The demand for higher-quality products and new features delivered at breakneck speeds has the average engineer struggling just to stay afloat. With demands rising but resources not always following suit, engineering teams are embracing automation as a key testing option.
According to a report by advisory firm KPMG, test automation increased by 85 percent from 2015 to 2017 across all industries. Automation is one way to address this accelerated development schedule, but it can also introduce other problems. To ensure that doesn’t happen, there are four common pitfalls that engineering teams need to look out for.
Problem No. 1: Right Job, Wrong Tools
It’s tough to build a shed with a spatula and a sewing needle. Likewise, you can’t build a successful test automation suite if the tools used don’t fit your company’s testing strategy.
The solution: Pick the right framework for your suite.
The first question you need to ask yourself is: Should you build or buy your test automation framework? The answer likely depends on how mature your testing structure is. Smaller teams new to the technology typically are best-served starting with an off-the-shelf enterprise solution. This approach makes it easier to get up and running quickly, while having the support to handle software bugs along the way.
Larger, more mature testing teams may have more to gain from an open source automation framework. This cost-effective approach provides flexibility and customization, but often requires advanced technical expertise and the luxury of time to build such a solution.
Problem No. 2: Living Fast, Dying Young
Many automation projects never make it off the ground because teams move too fast and automate too much, too soon. Inserting automation into the delivery pipeline prematurely will cause workflow and build issues more often than not.
The solution: Build test automation into your pipeline incrementally.
It may be tempting to run full speed as soon as you are set up, but the truth is you need to take your time for developers to build confidence in the testing process. Once that confidence is established and you’re receiving valuable feedback, you will have the full team’s support as you continue to scale your automation strategy.
Problem No. 3: Automation Without Documentation
Automation can make testing easy. Sometimes too easy, to the point where engineers will simply kick back a failed test without looking into the reason it failed in the first place. Oftentimes, these failures are the result of an outdated testing script or an issue with the test environment, and not with the code at all.
The solution: Triage automation test results just like manual bugs.
Instituting an intermediary triage stage will save your engineering team time in the long run. There’s no need to treat your processes for automation results any different than you would bugs found manually. Having access to materials such as activity logs and screenshots will only help to strengthen and speed the triage process.
Problem No. 4: Setting and Forgetting
Automation makes testing quicker and easier. That’s why you invested in it in the first place, right? Unfortunately, there is more to such solutions than just plugging them in and letting them run.
The solution: Take maintenance into account when building your framework.
Many teams are surprised by the maintenance required to keep test automation suites running smoothly and effectively. They shouldn’t be. Solutions need to be updated continually to address user interface changes, new operating systems and browsers, and automation library changes. The maintenance of third-party dependencies also needs to be considered before automation is used for production test runs.

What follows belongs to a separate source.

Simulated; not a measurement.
{"formula": "As5Te7At", "space_group": "Cm", "property": "orbital make-up of the electronic states", "method": {"name": "r²SCAN+rVV10, with Löwdin's projections of the states", "program": "our DFT code", "known_error": "In our tests on 61 crystals, our DFT code and VASP agreed within 0.05 eV on a centre and 1 point on a share nine times in ten, but another choice of orbitals often changes a share by 10 to 60% of itself, and typically moves a centre by 0.1 eV, or by 0.3 for an early metal's d and 0.7 for a metal's p."}, "notes": ["Our DFT code projects the states on free atoms' orbitals, made orthogonal by Löwdin's method, and our own script averages over energy, so counts and shares are approximate.", "A shell's centre is the mean energy of the middle 80% of its filled states, over all its element's atoms, and its marks are the means around their 10% and 90% points. Its count includes its share of the bonds, so a formally empty shell has one too.", "Energies are from the valence-band top, and states are counted down to −17 eV. A shell may have gaps between its marks, so its centre is a mean and needn't be a level. Weight in a distant band can pull a mark far out, and the centre too.", "The shares of the highest filled and the lowest empty state are means over any states that are degenerate with them. Those within 0.3 eV can differ, since a flatter band nearby can outweigh that state.", "The rest of the states lies in shells that aren't named, such as most elements' outer s, or in no orbital, as between the atoms.", "These states are calculated without spin–orbit coupling, which would split At 6p and Te 5p.", "The remaining notes are on the crystal's structure and ground state.", "Nearly all the compounds of At from which the hull is built are copies of like elements' compounds, so a missing competing phase is likelier than usual.", "Spin–orbit coupling, left out unless a result names it, is strong in At. In our r²SCAN tests it raised four astatides' formation energies by 0.2 eV per At atom, lowered KAtF₄'s by as much, and narrowed the astatides' gaps by up to 0.9 eV.", "With spin–orbit coupling a gap in r²SCAN+rVV10 is usually too narrow, so it needn't be nearer the real one than the gap without."], "caution": "The crystal's structure or ground state is in some doubt; see the notes after the results.", "structure": {"cell": {"a": 14.938, "b": 4.028, "c": 14.069, "beta": 111.23}, "sites": [["As", "2a", 0, 0, 0], ["As", "2a", 0.0444, 0, 0.6753], ["As", "2a", 0.3089, 0, 0.7798], ["As", "2a", 0.3541, 0, 0.4587], ["As", "2a", 0.6838, 0, 0.2388], ["Te", "2a", 0.1619, 0, 0.376], ["Te", "2a", 0.1915, 0, 0.0908], ["Te", "2a", 0.5017, 0, 0.8617], ["Te", "2a", 0.5765, 0, 0.5625], ["Te", "2a", 0.7724, 0, 0.8894], ["Te", "2a", 0.8552, 0, 0.611], ["Te", "2a", 0.8774, 0, 0.3287], ["At", "2a", 0.4581, 0, 0.1415]], "relaxed_in": "r²SCAN+rVV10", "starting_structure": "a guess, made by putting other elements into another crystal's structure, with its cell estimated from like compounds, by learned potentials and a fit to DFT's volumes"}, "values": {"filled_shells": {"As 4s": {"electrons_per_atom": 1.9, "centre_eV": -10.69, "lower_mark_eV": -13.6, "upper_mark_eV": -3.4}, "As 4p": {"electrons_per_atom": 3.0, "centre_eV": -3.95, "lower_mark_eV": -9.1, "upper_mark_eV": -1.8}, "Te 5s": {"electrons_per_atom": 1.9, "centre_eV": -11.02, "lower_mark_eV": -13.4, "upper_mark_eV": -6.8}, "Te 5p": {"electrons_per_atom": 4.1, "centre_eV": -2.66, "lower_mark_eV": -6.4, "upper_mark_eV": -0.6}, "At 6p": {"electrons_per_atom": 5.0, "centre_eV": -2.52, "lower_mark_eV": -5.0, "upper_mark_eV": -0.9}}, "shares_within_0.3_eV_of_the_valence_band_top_percent": {"Te 5p": 79, "As 4s": 10, "As 4p": 6, "At 6p": 2, "Te 5s": 1, "the rest": 2}, "shares_within_0.3_eV_of_the_conduction_band_bottom_percent": {"As 4p": 46, "Te 5p": 35, "Te 5s": 6, "As 4s": 3, "At 6p": 3, "the rest": 7}, "shares_of_the_highest_filled_state_percent": {"Te 5p": 84, "As 4s": 11, "As 4p": 2, "At 6p": 1, "the rest": 2}, "shares_of_the_lowest_empty_state_percent": {"As 4p": 49, "Te 5p": 34, "Te 5s": 6, "As 4s": 3, "the rest": 8}}, "ground_state": {"method": "r²SCAN+rVV10", "program": "our DFT code", "energy_above_hull_meV_per_atom": 13, "magnetic_order": "none"}, "notes_on_the_results": {"notes": ["The remaining notes are on the crystal's structure and ground state.", "In r²SCAN+rVV10, a gap as narrow as this crystal's is often half the real one, or less."]}, "run_times": {"this_property": ["Our DFT code, r²SCAN+rVV10 single point with density of states (13 atoms, 8×8×8 k-mesh, 15×15×15 k-mesh for the density of states): 36 min on 16 vCPUs (Intel Xeon)."]}}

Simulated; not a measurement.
{"material": "amorphous Zr₆₄Lu₁₈La₁₃Hf₅ oxide", "nominal_atomic_percent": {"Hf": 1.76, "La": 4.57, "Lu": 6.33, "O": 64.85, "Zr": 22.5}, "how_its_cells_were_made": "The learned potential PET-MAD-S 1.6 cooled 6 melts of about 99 atoms (starting temperature 3600 to 4500 K) at 82 to 240 K/ps, with its pressure corrected to DFT's, to 45% of their starting temperature, and then to 300 K in a few ps. VASP, in r²SCAN+rVV10 without spin, then relaxed each glass's atoms and volume at 0 K. Springs kept the hot anions from pairing. So fast a quench leaves more disorder than a real glass has, and the composition may really crystallise or unmix.", "cell": "Number 6 of 6. One cell's values scatter about the glass's.", "atoms_in_the_cell": {"Hf": 2, "La": 5, "Lu": 5, "O": 63, "Zr": 22}, "structure": {"method": "A learned potential's quench, last relaxed in r²SCAN+rVV10 by our DFT code.", "cubic_cell_side_angstrom": 10.904, "positions_angstrom": {"Hf": [[4.53, 7.31, 6.38], [6.29, 9.89, 2.4]], "La": [[9.55, 1.07, 7.9], [1.7, 2.13, 5.76], [5.54, 1.35, 5.41], [1.64, 6.73, 4.16], [3.09, 0.12, 8.72]], "Lu": [[6.65, 3.61, 2.34], [9.09, 3.3, 10.78], [8.85, 7.95, 8.69], [8.2, 6.87, 2.24], [2.67, 6.71, 9.77]], "O": [[7.32, 8.98, 9.87], [0.29, 2.94, 1.96], [9.86, 9.91, 9.42], [6.35, 5.65, 2.37], [4.45, 8.87, 2.87], [7.22, 6.39, 9.28], [5.45, 3.92, 8.78], [10.78, 8.01, 5.17], [10.56, 0.45, 3.1], [0.12, 5.26, 5.41], [3.13, 5.64, 6.03], [10.63, 7.18, 7.58], [8.24, 7.9, 4.15], [8.33, 9.46, 2.09], [0.33, 3.06, 7.6], [4.38, 3.2, 1.84], [4.27, 6.77, 0.28], [5.71, 9.08, 6.52], [8.71, 5.38, 3.91], [2.5, 3.51, 3.99], [0.87, 10.77, 7.12], [1.47, 9.08, 3.44], [3.37, 5.56, 2.77], [10.85, 2.03, 10.04], [2.75, 8.3, 6.04], [8.47, 2.72, 3.07], [5.62, 5.26, 6.52], [9.89, 7.48, 10.52], [4.58, 1.19, 10.28], [6.95, 2.98, 0.34], [9.23, 1.26, 0.76], [2.84, 2.59, 8.44], [10.3, 7.4, 2.35], [1.49, 7.55, 0.44], [4.87, 6.75, 4.47], [8.21, 9.81, 7.43], [9.17, 4.99, 1.3], [3.93, 3.12, 6.11], [6.54, 0.09, 0.88], [10.42, 2.54, 4.86], [10.54, 4.76, 9.7], [9.42, 10.17, 5.02], [7.61, 0.67, 9.37], [2.0, 5.11, 8.43], [0.73, 5.26, 2.61], [5.41, 0.91, 7.82], [8.0, 3.27, 8.8], [4.82, 0.49, 2.93], [7.89, 7.36, 6.69], [1.83, 4.96, 0.17], [6.96, 10.62, 4.2], [3.24, 0.36, 5.32], [6.36, 8.0, 1.27], [2.27, 2.39, 0.47], [2.32, 0.63, 2.29], [8.93, 5.02, 6.98], [1.74, 10.77, 10.57], [4.41, 6.65, 8.38], [8.0, 1.44, 6.07], [1.82, 8.57, 8.75], [10.57, 9.94, 1.1], [4.8, 9.21, 9.26], [5.79, 3.33, 4.25]], "Zr": [[10.12, 4.0, 3.45], [3.08, 10.25, 3.62], [3.83, 4.38, 7.65], [4.82, 6.91, 2.29], [10.87, 5.02, 7.58], [6.4, 10.16, 8.35], [0.57, 9.09, 10.43], [7.66, 9.21, 5.58], [5.76, 7.61, 10.11], [0.96, 8.8, 6.86], [10.28, 9.28, 3.25], [2.25, 3.91, 1.98], [0.47, 1.03, 1.15], [7.11, 4.96, 7.89], [4.28, 4.58, 4.58], [9.28, 6.53, 5.45], [4.0, 1.39, 1.26], [8.52, 10.43, 0.24], [6.24, 2.21, 9.59], [10.9, 6.09, 0.71], [1.4, 3.34, 9.68], [9.0, 1.18, 4.31]]}}, "density": {"method": "The volume that VASP's r²SCAN+rVV10 gave after the learned potential's quench.", "known_error": "It was 4% from the measured density (root mean square) in 45 oxide glasses and dense films.", "g_per_cm3": 6.33}, "thermal_conductivity": {"method": "Calculated by the harmonic theory of Allen and Feldman, in r²SCAN+rVV10 without spin, by our plane-wave PAW DFT code. That relaxed the cell's atoms again at its volume, to 0.003 eV/Å, and found its force constants by perturbation theory, at 500 eV and Γ. They were interpolated to 4×4×4 wavevectors, with the long-ranged forces of the Born charges. A mode's diffusivity sums its couplings to the others by the heat flux, and we gave that sum's delta function a Gaussian's standard deviation of 1.1 meV, which is four spacings of the lower half of the modes. The modes have Bose–Einstein statistics, and the structure is frozen at every temperature. Anharmonicity, the long free paths of sound waves, any electrons' heat and a film's interfaces are left out.", "known_error": "It usually reads low, and it failed its check on films. For about 55 bulk oxide glasses at room temperature, it gave a median 0.8 of the measured value, and 0.65 to 1.1 for eight in ten. About a quarter of those were measured as diffusivities, which we multiplied by our own heat capacities. For 19 oxide and nitride films the median was 0.8 too, but that range was 0.5 to 1.6, and it predicted the changes between one laboratory's films no better than assuming none. In–Zn and In–Ga–Zn oxides read 0.45 to 0.75, and no oxide of Hf or Zr could be checked. Other temperatures are nearly unchecked, and the cold values can be much lower still, as Si₃N₄'s was at 100 K.", "at_300_k_w_per_m_k": 0.857, "along_x_y_and_z_at_300_k_w_per_m_k": [0.821, 0.892, 0.858], "by_temperature_w_per_m_k": {"100 K": 0.411, "150 K": 0.583, "200 K": 0.708, "250 K": 0.796, "300 K": 0.857, "400 K": 0.932, "500 K": 0.972, "600 K": 0.996}}, "dielectric_response": {"method": "Perturbation theory in r²SCAN+rVV10 by our DFT code, on a shifted 2×2×2 mesh, with the ions' part from the harmonic modes at Γ. One soft mode can dominate that part in a cell.", "known_error": "These weren't themselves checked against measurements. In 356 oxide cells both constants were a median 2% above those of a method in VASP, whose static constant erred by about 25% against measured oxides. That one was 1.6 to 1.8 times too high for five of nine films with much La or Zr, and only 0.4 to 0.6 of the four highest measured constants, those of Nb₂O₅, SrTa₂O₆, LaLuO₃ and a bismuth borate.", "electronic_dielectric_constant": 4.42, "static_dielectric_constant": 21.5, "mean_born_charges_e": {"Hf": 4.72, "La": 4.35, "Lu": 3.81, "O": -2.52, "Zr": 4.93}}, "notes_on_the_results": {"remarks": ["1 of the 6 melts showed Bragg peaks at first, and ended amorphous only when cooled again, faster."]}, "run_times": ["r²SCAN+rVV10 relaxation, perturbation theory with a field and Allen–Feldman sums in our DFT code (97 atoms): 547 s on 16 vCPUs (AMD EPYC)."]}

Maintaining your automation suite is a continuous process. Make sure you have enough testing resources—either in-house, outsourced, crowdtesting or a combination of all three—to ensure your efforts don’t go to waste.
Measure Twice, Implement Once
Make no mistake, automation is more than a quick fix. If you are going to spend the time and money necessary to build a successful strategy, you should make sure to set yourself up with a solid foundation. A framework that is thrown together within days but falls apart in hours will only serve to make automation seem like an unpalatable solution within your testing department. Having the right partners in place and the right solution from the start will help automation become a reality in your company, and can bring the promises of speed and flexibility to life.